U.S. Nuclear Power Industry Working on Quiet Comeback

Jun 20 - USA TODAY

More than 26 years after a near-meltdown at the Three Mile Island nuclear power plant, the Senate is considering an energy bill that includes financial incentives for construction of nuclear plants. It's the latest sign of the industry's quiet rehabilitation.

Sen. Pete Domenici, a New Mexico Republican who is the chief architect of the bill being debated, has long been an advocate of nuclear energy. And President Bush will repeat his call for boosting nuclear power when he visits the Calvert Cliffs plant in Lusby, Md., this week.

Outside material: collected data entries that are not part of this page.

Calculated properties

1. CuVP2Se6 (P1): HSE06 calculated least direct gap 1.59 eV
2. SnMnCe (No. 12): r2SCAN volume 21.3 Å³/atom
3. InNaS₂ (No. 33): r2SCAN bulk modulus 34 GPa
4. thallium(I) arsenate (No. 173): an optimally tuned hybrid (PBE-based, with a spin-orbit correction) calculated excess of the least direct gap over the band gap, by the optimally tuned hybrid 0.21 eV
5. GaHgLa (No. 187): r2SCAN net magnetic moment 0.00 μB/atom
6. HgAg₂GeSe₂S₂ (No. 5), gap: HSE06, wavelength: 589, thickness: 500: HSE06 (with r2SCAN's spin-orbit coupling added) calculated band gap with spin-orbit coupling 1.06 eV, calculated excess of the least direct gap over the band gap with spin-orbit coupling 0.00 eV
7. KPtGe2 (Cmcm), (110) surface: r2SCAN surface energy 0.38 J/m2
8. W₄CuLa₂NaO₁₆ (No. 1): HSE06 volume 13.7 Å³/atom
9. Ta3S4 (P63/m): r2SCAN bulk modulus 103 GPa
10. YLa₄Te₇ (No. 8), (001) surface plane: RPBE adsorption energy of H by RPBE -0.17 eV, adsorption energy of OH by RPBE -1.52 eV, adsorption energy of H less that of OH by RPBE 1.36 eV
11. GaPtY₂ (No. 11): r2SCAN volume 22.9 Å³/atom
12. Ga₂Co₁₅Ce₂ (No. 166): r2SCAN bulk modulus 156 GPa
13. Sr3CaO4 (Pm-3m): r2SCAN0 net magnetic moment 0.00 μB/atom
14. ordered Hg₀.₈Cd₀.₂S (No. 156), (101̄0) surface plane: r2SCAN+rVV10 surface energy 0.37 J/m2
15. Sc₄Ge₃ (No. 220), (100) surface plane: r2SCAN adsorption energy of whole CH4 in r2SCAN -0.41 eV
16. LiSiBO₄ (No. 82): r2SCAN+rVV10 formation energy -2.80 eV/atom
17. ZrGeTe₃ (No. 62): r2SCAN shear modulus 10 GPa, Young's modulus 25 GPa
18. hexagonal Rb3Bi (P63/mmc): optB86b-vdW net magnetic moment 0.00 μB/atom
19. β-zirconium nitride chloride: r2SCAN+D4 bulk modulus 48 GPa
20. yttrium metaphosphate (No. 9): r2SCAN+U, at the ground state's structure estimated depth of Ce³⁺'s 5d level below the conduction band 1.11 eV
21. Ta₁₅PdAg₁₆O₄₈ (No. 148): r2SCAN density 9.17 g/cm³, energy above competing phases 22 meV/atom, cohesive energy 5.92 eV/atom, states at Fermi level 0.31 per eV per atom
22. ZnK₂Se₂ (No. 72): r2SCAN+rVV10 density 3.49 g/cm³, energy above competing phases -46 meV/atom, cohesive energy 3.01 eV/atom
23. LaNbP₂O₁₂S (No. 9): r2SCAN+rVV10 bulk modulus 60 GPa
24. ytterbium manganite (No. 62): HSE06 calculated least direct gap 0.32 eV; vs experiment: YbMnO3 (P63cm): optical gap 1.35 eV (powder, absorption edge)
25. calcium pyrosulfate (No. 14), (121̄) surface plane: r2SCAN surface energy 0.28 J/m2
26. Zr₃SrO (No. 63): r2SCAN shear modulus 33 GPa, Young's modulus 85 GPa
27. CaPd2AsP (I4/mmm): r2SCAN calculated band gap 0.00 eV
28. zinc-blende boron phosphide, rhodium substituting for boron: the study of a defect (r2SCAN, against HSE06's band edges) defect's formation energy in mid-gap, under the growth that favours it 3.24 eV
29. AuTlBr₄ (No. 15), (310) surface plane: r2SCAN+rVV10 (remark: may be polar) surface energy 0.27 J/m2
30. BeMg₃Se₄ (No. 121): HSE06 calculated least direct gap 3.79 eV, calculated band gap with spin-orbit coupling 3.65 eV
31. TiFe₃Na₃O₈ (No. 10), start: r²SCAN: spin-polarised G₀W₀@r2SCAN margin from the conduction edge up to the lowest empty d level by G0W0 from r2SCAN 0.00 eV
32. PbTiB₂O₆ (No. 148): r2SCAN net magnetic moment 0.00 μB/atom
{"compound": "CsKS", "space_group": "F-43m", "method": "GGA-PBEsol", "calculated band gap [eV]": 2.04}
{"compound": "Ga3AlP2As2", "space_group": "Cm", "system": "(010) surface, 3.9 Å film", "method": "RPBE", "calculated band gap [eV]": 1.88}
{"compound": "CoNiB2", "space_group": "C2/m", "system": "(100) surface, 10.8 Å film", "method": "GGA-PBE", "calculated band gap [eV]": 0.00}
{"compound": "ordered Al0.5In0.5N", "space_group": "No. 115", "method": "GGA-PBEsol", "calculated band gap [eV]": 1.11, "expt.": "Al0.5In0.5N (alloy, wurtzite, P63mc): optical gap = 2.56 eV (film, sputtered on sapphire, degenerate n-type 10^20-10^21 cm-3, Burstein-Moss shifted)"}
{"compound": "Al3InSb4", "space_group": "Pm-3m", "method": "r²SCAN+D4", "calculated band gap [eV]": 0.00}
{"compound": "Ga3PAs2", "space_group": "No. 44", "method": "GLLB-SC", "calculated band gap [eV]": 1.61}
{"compound": "AlBN2", "space_group": "No. 115", "method": "PBEsol0", "calculated band gap [eV]": 5.04}
{"compound": "SnSSe", "space_group": "C2/m", "method": "HSE", "calculated band gap [eV]": 1.43, "expt.": "SnSSe (alloy, P-3m1): band gap = 1.59 eV (nanostructure, diffuse reflectance)"}
{"compound": "Mg3Sc", "space_group": "Imm2", "method": "GGA-PBEsol", "calculated band gap [eV]": 0.00}
{"compound": "MoTe4Br", "space_group": "No. 2", "method": "HSE06@PBE", "calculated band gap [eV]": 1.21}
{"compound": "AuFeTe2 (gold iron telluride)", "space_group": "No. 164", "system": "(10-10) slab, 10.7 Å film", "method": "GGA-PBEsol", "remark": "doubtful", "calculated band gap [eV]": 0.00}
{"compound": "ordered Sc0.5Al0.5N", "space_group": "No. 123", "method": "PW91", "calculated band gap [eV]": 0.72}
{"compound": "Al3Ga3PN5", "space_group": "No. 1", "method": "GGA-PBEsol", "calculated band gap [eV]": 1.64}
{"compound": "In2GaAl2P5", "space_group": "R3m", "method": "DFT-LDA", "calculated band gap [eV]": 0.92}
{"compound": "cubic ZnIn2S4", "space_group": "Fd-3m", "method": "HSE06@PBE", "calculated band gap [eV]": 2.22, "expt.": "band gap = 2.4 eV (spinel, 80 K, photoluminescence and resonant Raman)"}
{"compound": "baddeleyite (zirconium oxide)", "system": "(001) slab, 5.3 Å film", "method": "GGA-PBEsol", "remark": "doubtful: the cells may differ in a second way, such as a distortion that only some of them made, so their differences needn't come from the stated change", "calculated band gap [eV]": 3.87, "expt.": "bulk ZrO2 (P21/c): band gap = 5.5 eV"}
{"compound": "InAlS3", "space_group": "P63/mmc", "system": "(10-10) surface, 10.2 Å film", "method": "HSE06@PBE", "calculated band gap [eV]": 2.01}
{"compound": "nickel ditelluride", "system": "(10-10) slab, about 10 Å thick", "method": "GGA-PBE", "calculated band gap [eV]": 0.00}
{"compound": "cubic perovskite RbMgF3", "space_group": "Pm-3m", "method": "mBJ", "calculated band gap [eV]": 10.18}
{"compound": "BiSbSe3(010) surface", "space_group": "No. 9", "system": "14.9 Å film", "method": "GGA-PBEsol", "calculated band gap [eV]": 0.66}
{"compound": "Ag3PS4", "space_group": "Pmn21", "system": "(100) surface, 15.1 Å film", "method": "PBE0@PBE", "calculated band gap [eV]": 3.46, "expt.": "bulk Ag3PS4 (Pmn21): band gap = 2.43 eV (powder, diffuse reflectance)"}
{"compound": "CsInTe3 (cesium indium telluride)", "space_group": "No. 14", "system": "(010) slab, 6.6 Å film", "method": "HSE06@PBE", "calculated band gap [eV]": 2.42}
{"compound": "Pd3IrCo6", "space_group": "Pm", "method": "GGA-PBEsol", "calculated band gap [eV]": 0.00}
{"compound": "ScGaMgO4 (scandium gallium magnesium oxide)", "space_group": "No. 160", "method": "revTPSS", "calculated band gap [eV]": 3.11}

Computed values

Q: What does r2SCAN+rVV10 give for La3GeTe2 (space group Immm)?
A: The formation energy from the elements is -1.64 eV/atom.

Q: What does r2SCANh give for FeTi15S32 (space group Cm)?
A: The formation energy from the elements is -1.44 eV/atom.

Task: estimate the r²SCAN result for La3Ni3Ga (space group Cmcm).
Answer: formation energy from the elements -0.40 eV/atom

Task: estimate the r²SCAN result for BaSm2FeTe5 (space group I4/mcm).
Answer: formation energy from the elements -1.36 eV/atom

Task: estimate the r²SCAN result for MnFe2Ga3 (space group Cmmm) (no spin).
Answer: formation energy from the elements 0.28 eV/atom

Task: estimate the GGA-PBEsol result for Sc2HfN3 (space group P-3m1).
Answer: formation energy from the elements -2.08 eV/atom

Task: estimate the r²SCAN result for ZrSn2O6 (space group P42/mnm).
Answer: formation energy from the elements -2.45 eV/atom

Task: estimate the rev-vdW-DF2 result for TaNbSe (space group P4/nmm).
Answer: formation energy from the elements -0.53 eV/atom

Q: What does r²SCAN give for Ho2Pd3Al9 (space group Cmcm)?
A: The formation energy from the elements is -0.72 eV/atom.

Q: What does r²SCAN give for Nb16NiRu8B16 (space group P1) (no spin)?
A: The formation energy from the elements is -0.58 eV/atom.

Task: estimate the r2SCAN+rVV10 result for ZnIn2TeS3 (space group P3m1).
Answer: formation energy from the elements -0.63 eV/atom

Q: What does r²SCAN give for CuPS (space group Pnma)?
A: The formation energy from the elements is -0.30 eV/atom.

Task: estimate the r²SCAN result for Ba3Ag4Cd4 (space group Immm).
Answer: formation energy from the elements -0.29 eV/atom

Q: What does HSE give for Fe2B2O5 (space group P-1)?
A: The formation energy from the elements is -2.12 eV/atom.

Q: What does optB86b-vdW give for BTe (space group P63/mmc)?
A: The formation energy from the elements is 0.21 eV/atom.

Task: estimate the r2SCANh result for CrSn7O16 (space group C2).
Answer: formation energy from the elements -1.85 eV/atom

Computed values

At the DFT-PBE level, trigonal Cd3Mg3S5Se in P3m1 shows a directionally averaged hole effective mass (harmonic mean) of 0.509 mₑ. According to DFT-PBEsol, trigonal Zn2SSe in P3m1 (biaxially strained by +3% in the (0001) plane) (remark: without LO-TO splitting) has an ω_max(Γ) of 294 cm⁻¹.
| compound | space group | case | functional | ionization energy [eV] |
|---|---|---|---|---|
| Cl1 H2 La1 | R-3m | free-standing 2D crystal, 2 layers | TASK | 6.53 |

unsupported (001) nanosheet comprising 12 cationic layers of orthorhombic Pca21-HfO2, uncapped clean surfaces, c-axis polar, sides named for the polarization inherited from the bulk on cutting / PBEsol on r²SCAN+rVV10 geometries (remark: not checked against measurements) / relative energy of the parent bulk polymorph, referenced to bulk monoclinic P21/c: 60.0 meV per cation
unsupported (100) nanosheet comprising 2 cationic layers of orthorhombic Pca21-ZrO2, bare slab, polar direction along c / r²SCAN+rVV10 (remark: not checked against measurements) / relative energy of the parent bulk polymorph, referenced to bulk monoclinic P21/c: 34.8 meV per cation
a free-standing (110) film of 4 cation layers cut from tetragonal (P42/nmc) Hf0.5Zr0.5O2, indexed on a 3.6 × 3.6 × 5.2 Å cell, Hf and Zr in alternate planes, in-plane lattice relaxed, with areas as cut, bare, held to its symmetry / HSE06 on r²SCAN+rVV10 geometries (remark: not checked against measurements) / relative energy of the parent bulk polymorph, referenced to bulk monoclinic P21/c: 124.8 meV per cation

DFT results

formula  space group  method  intrinsic coercive field [MV/cm]
monoclinic Bi2Ge4Se7  No. 8  a switching path (energies and Berry phases in r2SCAN+D4)  7.8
Computed values

We ran PET-OMat corrected by r2SCAN, by classical dynamics on monoclinic praseodymium sesquioxide (Pr2O3) (space group C2/m) (temperature: 1600) and found that its average linear CTE (300–1600 K, MD with a DFT-corrected MLIP) is 12.0 ppm/K.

open-framework silicon (Si24) [Cmcm, No. 63], -1.2% [010] uniaxial strain; SCC-DFTB (tight binding); harmonic mean of the directional hole effective masses: 0.385 m0; strain energy: 1.801 meV/atom; stress along the uniaxial loading direction (positive for tension): -2.187 GPa [expt.: unstrained Si (phase not stated): hole mass 0.56 m_e (4.2 K)]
Pb₄Rb₃CsBr₁₂ [#229]
functional: DFT (PBEsol)
remark: doubtful: the cell and its end members may not have kept one structure
CsPbBr₃–RbPbBr₃ mixing energy (Pm3̄m endmembers as reference): -0.031 meV atom⁻¹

Simulation summary

LuCmSe3 [Cmcm] by r²SCAN+rVV10 -> electron band mass 0.57 mₑ
monoclinic Zn2AlAsO6 [C2/c] by r²SCAN shifted to the HSE06 gap -> index of refraction at 15° to the a-axis for a wavelength of 589 nm 1.87, n (λ = 589 nm, E at 23° to c) 1.89, index of refraction along b at a wavelength of 589 nm 1.90
orthorhombic Ta3Nb4Au [Pmmm] by r2SCAN -> worst-axis ρ0λ 11.9 ×10⁻¹⁶ Ω m²
Sr2La6Cu3TiO16 [Cmmm] by r2SCAN -> hole mass along the a-axis 1.7 mₑ, hole effective mass along the b axis 20 mₑ
orthorhombic Ca4AlGe3 [Pmm2] by r2SCAN -> volume per atom 26 Å³ per atom
tetragonal FeNi2ZnC [P4/mmm] by r2SCAN -> volume per atom 11 Å³ per atom
Sr2Fe2O5 [Pbcm] by r²SCAN+U -> energy above the convex hull 0.0 meV atom⁻¹, crystal density 4.98 g/cc
Sr4Ta3O10 [I4/mmm] by r2SCAN -> mean Bader charge on strontium atoms 1.60 e, mean Bader charge on tantalum atoms 2.59 e, mean Bader charge on oxygen atoms -1.42 e
cubic NaBa2AgH6 [Fm-3m] by HSE06 -> calculated energy band gap 1.8 eV
monoclinic Fr8I3Br4 [C2/m] by r²SCAN+rVV10 -> electron count per formula unit in the interstitial region 0.31
Sc4Mg3Co [P4/mmm] by r2SCAN -> bulk modulus B0 57 GPa
YSc2Mg8 [C2/m] by r2SCAN -> Fermi-level DOS projected onto Y 4d orbitals (per eV per Y atom) 1.28, Fermi-level DOS projected onto Sc 3d orbitals (per eV per Sc atom) 1.57
gamma-MnS [P63mc] by r2SCAN -> ∂Eg/∂p -60.3 meV/GPa, calculated dE_g/d ln V 3.61 eV, calculated change in the smallest direct energy gap per unit volumetric strain 3.55 eV, relative change in magnetic moment per unit volumetric strain, (dM/M)/(dV/V) 0.24, K 59.9 GPa; vs experiment: MnS (alabandite, Fm-3m): bulk modulus = 81 GPa (isothermal, static compression)
Mg2Ge [P-62m] by r2SCAN -> elastic shear modulus 35.4 GPa, elastic modulus (E) 88.4 GPa, negative ratio of transverse to axial strain 0.25, crystal density 3.38 g/cc, K 58.5 GPa, AU 0.19; vs experiment: Mg2Ge (Fm-3m): shear modulus = 46.8 GPa (Voigt average from measured stiffnesses), bulk modulus = 54.6 GPa (single crystal, from measured single-crystal elastic constants); Mg2Ge (antifluorite, Fm-3m): density = 3.08 g/cm³
monoclinic MnV5O12 [C2] by HSE06 -> calculated minimum vertical gap between the valence and conduction bands 1.04 eV
monoclinic TiTaNb2Mo [P2_1/m] by r2SCAN -> unscreened free-carrier plasma energy ħω_p 4.54 eV, minimum unscreened plasma energy over polarizations 4.25 eV, lowest-energy plasmon 10.55 eV, plasmonic figure of merit −ε′/ε″ at 633 nm 0.17, αs (opaque sample) 34 %, fraction of daylight transmitted by a 10-nm-thick film 22 %
rhombohedral CaCd3Br8 [R-3m] by HSE06 -> calculated energy band gap 4.1 eV
Sc2NiGa8 [P4/mmm] by r2SCAN -> elastic tensor component C11 177 GPa, elastic tensor component C12 39.5 GPa, elastic tensor component C13 58.8 GPa, elastic tensor component C33 170 GPa, elastic tensor component C44 39.9 GPa, elastic tensor component C66 39.4 GPa
tetragonal Li7MnN4 [P4_2/nmc] by r2SCAN -> energy above the convex hull 0.0 meV atom⁻¹, E_coh per atom 3.46 eV/atom, crystal density 2.48 g/cc; vs experiment: Li7MnN4 (cubic, CaF2-type superstructure, P-43n): density = 2.42 g/cm³ (X-ray diffraction)
tetragonal Ti4RhIn3 [P4/mmm] by r2SCAN -> unscreened plasma frequency 2.93 eV, rms Fermi velocity ⟨v_F²⟩^(1/2) 2.63 ×10⁵ m/s, ρ0 × λ 17.2 ×10⁻¹⁶ Ω m², smallest intraband plasma frequency 1.61 eV, maximum plasma energy ħω_p 3.40 eV, ρλ product along the best axis 12.6 ×10⁻¹⁶ Ω m²
monoclinic Y2ZnGa2 [C2/m] by r2SCAN -> net spin moment 0.1 μB per atom
monoclinic SrRu3O9 [P2_1/m] by r2SCAN -> Ru 4d orbital occupancy per atom 5.5, occupied Ru 4d band centre relative to EF -4.69 eV, O 2p orbital occupancy per atom 4.8, occupied O 2p band centre relative to EF -3.72 eV
YMoN3 [P21/m] by r2SCAN -> splitting of the top two valence bands 0.43 eV
tetragonal V4NiRu5 [P4/mmm] by r2SCAN -> Bader volume averaged over V sites 9.1 Å3, Bader volume averaged over Ni sites 10.6 Å3, Bader volume averaged over Ru sites 16.8 Å3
First-principles data

| crystal | space group | system | functional | computed band gap E<sub>g</sub> [eV] |
|---|---|---|---|---|
| Sc3Zn4Al2 | C2/m | (010) surface, 8.6 Å film | HSE06 | 0.00 |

They have some unexpected company:

*Senate Democratic leader Harry Reid of Nevada said that although he has been "totally opposed to nuclear power" in the past, he's now willing to give it a second look. "You're going to see a move towards nuclear power," he predicted. "If it's done right, it will protect the environment."

*Sen. John McCain, R-Ariz., includes incentives for nuclear power in a measure he plans to offer to reduce greenhouse gases in the atmosphere. McCain argues that nuclear power can help solve global warming. "I am a green and I entreat my friends in the movement to drop their wrongheaded objection to nuclear energy," he said in a Senate speech.

*Another recent convert: Sen. Frank Lautenberg, a Democrat whose home state of New Jersey gets nearly 52% of its electricity from nuclear power. "Nuclear issues are being forced on us by the realities of life," he said. "We are being blackmailed by those who produce fossil fuels that we import, and more traditional domestic energy production poses risks to the environment."

27 years with no new licenses

No nuclear power plant has been licensed in the USA since 1978, the year before the Three Mile Island accident in central Pennsylvania. But interest is growing. The reasons: rising prices for oil and natural gas, concerns that fossil fuel emissions are harming the climate, and an increasing desire to make the nation less dependent on energy supplies from the Middle East.

"It's now dawning on people that if you're talking about producing cleaner energy that will really fulfill needs of large populations, nuclear stands alone," Domenici said in an interview this week.

No one died at Three Mile Island. But the failure of mechanical systems, which caused a partial meltdown of the reactor core and some release of radioactivity, was "a public relations disaster for our industry," said Steve Kerekes of the Nuclear Energy Institute.

Even so, nuclear power never went away. There are 103 nuclear plants operating in 31 states, which Kerekes said generate 20% of the nation's electricity. Now, three companies have told the Energy Department that they plan to file for nuclear power plant licenses.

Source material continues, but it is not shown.